In an imaginative offshoot of the community-supported agriculture (CSA) subscription program at Sang Lee Farm in Peconic, some of the CSA’s 120 members are getting together now and then to talk about the vegetables in their weekly basket and share ideas about how to prepare them.
“Finding easy, family-pleasing recipes can be a challenge,” admits Karen Lee, who guides the group and whips up simple dishes on the spot. She owns Sang Lee with her husband, Fred, and early in their marriage mastered the basic Cantonese stir-fry and went on to invent “a thousand different uses for bok choy.”
But what a challenge! The raw materials are these incredible vegetables, at the peak of perfection. Like the baby red mustard greens, subtle yet spicy in first leaf, with just a delicate bite. Now’s the time to eat them before the flavor gets downright racy under the hot midsummer sun.
Such things of beauty, these red mustard leaves. Why, the tracery of veins is so intricate …OK, so it was easy to get carried away on this June day, when the basket was brimming with lettuces, peas, scallions and much more. Apparently it’s not an uncommon part of the whole CSA experience.
“I just love getting my basket on Wednesday,” CSA member Paula Daniel enthuses. “I’m so excited to see what’s in it. It makes you want to whip up something special to celebrate summer, and life, and these amazing veggies, but sometimes you just don’t know what to make.

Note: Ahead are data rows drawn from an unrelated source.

| Crystal | Space group | expt. | Theory | Remark | Result |
|---|---|---|---|---|---|
| ZnP2O6 | Cc | - | DFT (r2SCAN) | - | slope of Eg versus pressure 68.4 meV/GPa; computed slope of Eg versus the natural logarithm of volume -2.32 eV; computed change in the smallest direct energy gap per unit volumetric strain -2.48 eV; hydrostatic bulk modulus 34.0 GPa |
| CsXeF7 | P213 | - | DFT (r2SCAN) | - | slope of Eg versus pressure -18.9 meV/GPa; computed slope of Eg versus the natural logarithm of volume 0.30 eV; computed change in the smallest direct energy gap per unit volumetric strain 0.23 eV; hydrostatic bulk modulus 16.1 GPa |
| MnBiO4 | P2/c | - | r2SCAN+U | - | slope of Eg versus pressure -15.7 meV/GPa; computed slope of Eg versus the natural logarithm of volume 1.76 eV; computed change in the smallest direct energy gap per unit volumetric strain 1.41 eV; d ln μ/d ln V of the magnetic moment μ 0.29; hydrostatic bulk modulus 112 GPa |
| C12H10CoN8 | P-1 | - | r2SCAN+rVV10 | - | slope of Eg versus pressure -23.7 meV/GPa; computed slope of Eg versus the natural logarithm of volume 0.35 eV; computed change in the smallest direct energy gap per unit volumetric strain 0.27 eV; d ln μ/d ln V of the magnetic moment μ -0.01; hydrostatic bulk modulus 14.6 GPa |
| MgCaSrSbAs | Cmc21 | - | r2SCAN+rVV10 | - | slope of Eg versus pressure -24.3 meV/GPa; computed slope of Eg versus the natural logarithm of volume 1.03 eV; computed change in the smallest direct energy gap per unit volumetric strain 0.82 eV; hydrostatic bulk modulus 42.3 GPa |
| Li3GaB2O6 | P-1 | - | DFT (r2SCAN) | - | slope of Eg versus pressure 80.4 meV/GPa; computed slope of Eg versus the natural logarithm of volume -4.58 eV; computed change in the smallest direct energy gap per unit volumetric strain -4.06 eV; hydrostatic bulk modulus 56.9 GPa |
| Mg7(HPO4)4(PO4)2 | P-1 | - | DFT (r2SCAN) | - | slope of Eg versus pressure 57.8 meV/GPa; computed slope of Eg versus the natural logarithm of volume -6.07 eV; computed change in the smallest direct energy gap per unit volumetric strain -6.55 eV; hydrostatic bulk modulus 105 GPa |
| RuInF6 | C2/m | - | r2SCAN+rVV10 | - | slope of Eg versus pressure -8.7 meV/GPa; computed slope of Eg versus the natural logarithm of volume 0.34 eV; computed change in the smallest direct energy gap per unit volumetric strain 0.19 eV; d ln μ/d ln V of the magnetic moment μ 0.11; hydrostatic bulk modulus 39.7 GPa |
| CsIOF4 | Pnma | - | DFT (r2SCAN) | - | slope of Eg versus pressure 10.5 meV/GPa; computed slope of Eg versus the natural logarithm of volume -0.14 eV; computed change in the smallest direct energy gap per unit volumetric strain -0.14 eV; hydrostatic bulk modulus 13.1 GPa |
| TiAlCa2O5 | Cc | - | r2SCAN+U | - | slope of Eg versus pressure -28.7 meV/GPa; computed slope of Eg versus the natural logarithm of volume 3.75 eV; computed change in the smallest direct energy gap per unit volumetric strain 3.98 eV; d ln μ/d ln V of the magnetic moment μ 0.15; hydrostatic bulk modulus 131 GPa |
| CaCr4(PO4)4 | P1 | - | r2SCAN+U | - | slope of Eg versus pressure -19.1 meV/GPa; computed slope of Eg versus the natural logarithm of volume 1.23 eV; computed change in the smallest direct energy gap per unit volumetric strain 1.39 eV; d ln μ/d ln V of the magnetic moment μ 0.08; hydrostatic bulk modulus 64.1 GPa |
| HfSrO3 | P4mm | - | DFT (r2SCAN) | - | slope of Eg versus pressure 12.6 meV/GPa; computed slope of Eg versus the natural logarithm of volume -2.12 eV; computed change in the smallest direct energy gap per unit volumetric strain -0.29 eV; hydrostatic bulk modulus 168 GPa |
| SrCuTe2O6 | C2/c | - | DFT (r2SCAN) | - | slope of Eg versus pressure -3.5 meV/GPa; computed slope of Eg versus the natural logarithm of volume 0.16 eV; computed change in the smallest direct energy gap per unit volumetric strain 0.18 eV; d ln μ/d ln V of the magnetic moment μ -0.07; hydrostatic bulk modulus 45.5 GPa |
| Cr3La2O12 | Fddd | - | DFT (r2SCAN) | - | slope of Eg versus pressure 11.8 meV/GPa; computed slope of Eg versus the natural logarithm of volume -0.69 eV; computed change in the smallest direct energy gap per unit volumetric strain -0.69 eV; hydrostatic bulk modulus 58.9 GPa |
| InNa2K3O4 | P21/c | - | DFT (r2SCAN) | - | slope of Eg versus pressure 67.7 meV/GPa; computed slope of Eg versus the natural logarithm of volume -3.01 eV; computed change in the smallest direct energy gap per unit volumetric strain -3.08 eV; hydrostatic bulk modulus 44.4 GPa |
| GaEu3O6 | Cmc21 | - | DFT (r2SCAN) | - | slope of Eg versus pressure 3.9 meV/GPa; computed slope of Eg versus the natural logarithm of volume -0.52 eV; computed change in the smallest direct energy gap per unit volumetric strain -0.48 eV; d ln μ/d ln V of the magnetic moment μ 0.14; hydrostatic bulk modulus 132 GPa |
| SrZrO3 | Cmcm | SrZrO3 (Pnma): bulk modulus 157 GPa (powder, quoted from McKnight et al. and Knight and Bull) | DFT (r2SCAN) | - | slope of Eg versus pressure 19.2 meV/GPa; computed slope of Eg versus the natural logarithm of volume -3.06 eV; computed change in the smallest direct energy gap per unit volumetric strain -3.14 eV; hydrostatic bulk modulus 160 GPa |
| Ag2GaSbSe4 | I-4 | - | r2SCAN+rVV10 | - | slope of Eg versus pressure -5.9 meV/GPa; computed slope of Eg versus the natural logarithm of volume 0.31 eV; computed change in the smallest direct energy gap per unit volumetric strain 1.45 eV; hydrostatic bulk modulus 52.9 GPa |
| ilmenite-type SnMnO3 | - | SnMnO3 (perovskite structure, Pnma): bulk modulus 196 GPa (powder, isothermal, zero-pressure value from 7-20 GPa data, derivative assumed 4, static compression) | r2SCAN+U | - | slope of Eg versus pressure -1.0 meV/GPa; computed slope of Eg versus the natural logarithm of volume 0.16 eV; computed change in the smallest direct energy gap per unit volumetric strain 0.15 eV; d ln μ/d ln V of the magnetic moment μ 0.08; hydrostatic bulk modulus 155 GPa |
| AlGaBaO4 | C2 | - | DFT (r2SCAN) | - | slope of Eg versus pressure 50.0 meV/GPa; computed slope of Eg versus the natural logarithm of volume -3.89 eV; computed change in the smallest direct energy gap per unit volumetric strain -3.89 eV; hydrostatic bulk modulus 77.8 GPa |
| PdSeO3 | P21/m | - | r2SCAN+rVV10 | - | slope of Eg versus pressure 20.1 meV/GPa; computed slope of Eg versus the natural logarithm of volume -0.58 eV; computed change in the smallest direct energy gap per unit volumetric strain -1.44 eV; hydrostatic bulk modulus 28.8 GPa |
| In3ScY2Se6 | C2/m | - | r2SCAN+rVV10 | - | slope of Eg versus pressure -132 meV/GPa; computed slope of Eg versus the natural logarithm of volume 5.83 eV; computed change in the smallest direct energy gap per unit volumetric strain 2.51 eV; hydrostatic bulk modulus 44.2 GPa |
| Nd3Au3Sb4 | I-43d | - | r2SCAN+rVV10 | 4f levels left out | slope of Eg versus pressure -2.6 meV/GPa; computed slope of Eg versus the natural logarithm of volume 0.23 eV; computed change in the smallest direct energy gap per unit volumetric strain -1.44 eV; hydrostatic bulk modulus 87.0 GPa |
| monoclinic tridymite (SiO2) | Cc | SiO2 (amorphous): bulk modulus 36.5 GPa (isothermal) | DFT (r2SCAN) | - | slope of Eg versus pressure 122 meV/GPa; computed slope of Eg versus the natural logarithm of volume -2.24 eV; computed change in the smallest direct energy gap per unit volumetric strain -2.24 eV; hydrostatic bulk modulus 18.3 GPa |
| NdRbSe2 | R-3m | - | r2SCAN+rVV10 | 4f levels left out | slope of Eg versus pressure -51.6 meV/GPa; computed slope of Eg versus the natural logarithm of volume 1.99 eV; computed change in the smallest direct energy gap per unit volumetric strain 2.16 eV; hydrostatic bulk modulus 38.7 GPa |
| RuCoBa2O6 | C2/m | - | r2SCAN+U | - | slope of Eg versus pressure 3.5 meV/GPa; computed slope of Eg versus the natural logarithm of volume -0.43 eV; computed change in the smallest direct energy gap per unit volumetric strain -0.47 eV; d ln μ/d ln V of the magnetic moment μ 0.26; hydrostatic bulk modulus 122 GPa |
| C6H4Br2S | P21/c | - | r2SCAN+rVV10 | - | slope of Eg versus pressure -116 meV/GPa; computed slope of Eg versus the natural logarithm of volume 1.28 eV; computed change in the smallest direct energy gap per unit volumetric strain 1.25 eV; hydrostatic bulk modulus 11.1 GPa |
| C3H2N2O3 | P21/c | - | r2SCAN+rVV10 | - | slope of Eg versus pressure -48.6 meV/GPa; computed slope of Eg versus the natural logarithm of volume 0.93 eV; computed change in the smallest direct energy gap per unit volumetric strain 1.23 eV; hydrostatic bulk modulus 19.2 GPa |
| CoRuF6 | P1 | - | r2SCAN+U | - | slope of Eg versus pressure -12.0 meV/GPa; computed slope of Eg versus the natural logarithm of volume 0.78 eV; computed change in the smallest direct energy gap per unit volumetric strain 0.71 eV; d ln μ/d ln V of the magnetic moment μ 0.10; hydrostatic bulk modulus 65.6 GPa |
| Ca2Ba2As2O | I4/mmm | - | r2SCAN+rVV10 | - | slope of Eg versus pressure -53.8 meV/GPa; computed slope of Eg versus the natural logarithm of volume 2.75 eV; computed change in the smallest direct energy gap per unit volumetric strain 2.75 eV; hydrostatic bulk modulus 51.1 GPa |
| K2P2S6 | Immm | - | r2SCAN+rVV10 | - | slope of Eg versus pressure -78.7 meV/GPa; computed slope of Eg versus the natural logarithm of volume 1.26 eV; computed change in the smallest direct energy gap per unit volumetric strain 1.13 eV; hydrostatic bulk modulus 16.0 GPa |
| Yb2Cu3(TeO3)4Cl4 | P-1 | - | r2SCAN+rVV10 | - | slope of Eg versus pressure 9.3 meV/GPa; computed slope of Eg versus the natural logarithm of volume -0.39 eV; computed change in the smallest direct energy gap per unit volumetric strain -0.37 eV; d ln μ/d ln V of the magnetic moment μ 0.02; hydrostatic bulk modulus 41.7 GPa |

So this is great.”
Lee and Borghese keep it pretty down to earth, but, as invariably happens around food and wine, the conversation takes flight. One minute everyone’s delighting in the Fleurette 2005, a lovely dry summer rosé, paired so well with velvety red romaine lettuce and Sang Lee’s sweet ginger dressing. The next, someone’s banging on about gluten intolerance—did you know that soy sauce can cause terrible bloat?
Great gastronomic moments like these are as ephemeral as asparagus in spring. And speaking of asparagus, people had plenty of suggestions beyond the basic (but delicious) boiled and buttered, and it’s the vegetable that Borghese credits with planting the idea for these gatherings.
“I’m so not the cook in our family,” she says. “The kitchen is my husband Marco’s domain and he of course does everything in an Italian way, with olive oil, rosemary, oregano and sea salt. When the asparagus first came in, I kind of asked people what else one can do with it and was just amazed. Everyone has a different recipe.”
Like grilled with garlic, Hawaiian style à la Paula, and, yes, stirfried. Lee recommends tossing asparagus into an oiled wok with chunky chopped onions, matchsticks of yellow carrots “milder and sweeter than the orange ones,” and any good stir-fry sauce. When asparagus season ends, just use red scallions. They’re thick as a thumb and can easily be the star of a dish, not just a sidekick.
“See, they really help you out with the recipes, and these are such interesting people with enlightened views so it’s inspiring,” says CSA member and lifestyle coach Russ L’HommeDieu. “I’ve even started taking cooking classes.”
And now the gatherings have inspired the Thursday Lunch Club, a new series of cooking demos and family-style meals held under the trees at Sang Lee Farm. It’s open to everyone, not just CSA members. The menu is based on that week’s CSA basket as well as what’s available at the farm stand, and paired with Castello di Borghese wines. A post-prandial ramble is, of course, a must, and a walk in the Borghese vineyards led by Ann Marie follows.